The impossible decisions regarding whether to evacuate, how and when to do so, and where to go, are entrenched with gender differentiated fears and experiences, as gendered risks including attacks and harassment emerge along displacement routes.

UN Women estimates that at least 3,000 women may have become widows and heads of households, in urgent need of protection and food assistance, and at least 10,000 children may have lost their fathers. In this



context, more women fear that families will resort to desperate coping mechanisms including early marriage.

Women-led and women’s rights organisations continue to operate despite the escalation of hostilities — 83 per cent of women’s organizations surveyed in the Gaza Strip are at least partially operational, mainly focusing on the emergency response.

However, UN Women’s analysis of funding to the 2023 Flash Appeal reveals that 0.09 per cent of funding has directly gone to national or local women’s rights organizations.

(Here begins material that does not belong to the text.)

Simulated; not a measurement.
{"formula": "SrPdCuSbAs", "space_group": "P4/nmm", "property": "electric field gradients and quadrupole couplings", "method": {"name": "r²SCAN", "program": "dft", "known_error": "In our tests on 74 crystals, 83 quadrupole couplings of various elements lay typically 10% from the measured ones, and within 25% four times in five, though small ones can be far off."}, "notes": ["The gradients are for atoms at rest. Vzz is the tensor's principal value of largest size. A coupling is the size of eQVzz/h, for the isotope's tabulated quadrupole moment Q (Stone, IAEA, INDC(NDS)-0833, 2021).", "Spin–orbit coupling is left out, which can move the gradients at and beside Sb. In our tests it moved some heavy elements' by next to nothing, and Bi's in Bi₂Se₃ by over half."], "caution": "Some of these results are doubtful; see the notes after them.", "structure": {"origin_choice": 2, "cell": {"a": 4.515, "c": 10.458}, "sites": [["Sr", "2c", 0.25, 0.25, 0.262], ["Pd", "2c", 0.25, 0.25, 0.6097], ["Cu", "2a", 0.75, 0.25, 0], ["Sb", "2c", 0.25, 0.25, 0.8659], ["As", "2b", 0.75, 0.25, 0.5]], "relaxed_in": "r²SCAN", "starting_structure": "a calculated one from the Open Quantum Materials Database"}, "values": {"sites": {"Sr": {"Vzz_1e21_V_per_m2": 1.33, "asymmetry": 0.0, "isotope": "87Sr", "quadrupole_coupling_size_MHz": 9.84, "highest_NQR_line_MHz": 1.64}, "Pd": {"Vzz_1e21_V_per_m2": null}, "Cu": {"Vzz_1e21_V_per_m2": -0.55, "asymmetry": 0.0, "Vzz_axis": "along c", "isotope": "63Cu", "quadrupole_coupling_size_MHz": 2.92, "highest_NQR_line_MHz": 1.46}, "Sb": {"Vzz_1e21_V_per_m2": null}, "As": {"Vzz_1e21_V_per_m2": -12.1, "asymmetry": 0.0, "isotope": "75As", "quadrupole_coupling_size_MHz": 91.2, "highest_NQR_line_MHz": 45.6}}}, "ground_state": {"method": "r²SCAN", "program": "dft", "energy_above_hull_meV_per_atom": 45, "magnetic_order": "none"}, "notes_on_the_results": {"notes": ["In 10²¹ V/m², Vzz comes out as −2.8 (asymmetry 0.00) at Pd. That isn't given as a value, since it's what is left of large parts that cancel, on which our codes have disagreed.", "In 10²¹ V/m², Vzz comes out as +0.94 (asymmetry 0.00) at Sb. That isn't given as a value, since it changes much with the k-points.", "At Cu, a coarser mesh of k-points changes the gradient by 6%.", "By Löwdin's projections, Cu's d orbitals hold 9.77 electrons, and dxy + dx²−y² − (dxz + dyz)/2 − dz² is +0.01, with z along the axis of Vzz. These counts move charge from anions to cations, so they compare only between sites with like neighbours, and to about 0.03 electron. A positive imbalance makes Vzz more positive, but uneven p orbitals, which aren't counted, often outweigh it.", "At Sr and As, a coarser mesh of k-points may change the gradient by up to a quarter, or by 0.04 × 10²¹ V/m² where it is small."]}, "run_times": {"this_property": ["r²SCAN single point with electric field gradients (10 atoms, 1,960 k-points): 34 s on 16 vCPUs (Intel Xeon).", "r²SCAN single point with electric field gradients (10 atoms, 864 k-points): 70 s on 4 vCPUs (Intel Xeon).", "r²SCAN single point (10 atoms, 432 k-points): 56 s on 4 vCPUs (Intel Xeon).", "Together these used 17 vCPU-minutes."]}}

Through the six-month response plan, UN Women in Palestine has been addressing the crisis by providing life-saving assistance such as emergency food assistance to over 14,000 women-headed households, one-third of all women-headed households in Gaza; and supporting the distribution of clothing, sanitary products, and baby formula.

UN Women is also partnering with women-led organisations to deliver gender responsive services for gender-based violence; establishing women-led protection and response committees in shelters for displaced women; and convening regular consultations with women’s organisations in Palestine, to discuss the challenges they face.

It continues to call for an immediate humanitarian ceasefire and that no effort be spared to ensure women’s and girls’ protection and safe access to rapid, unimpeded, and gender-responsive humanitarian assistance.

The UN body also reiterates its deep concern at the accounts of unconscionable sexual violence and other gender-based violence during the October 7, 2023 Hamas attacks, its call for accountability, justice, and support for all those affected, and for the immediate and unconditional release of all hostages.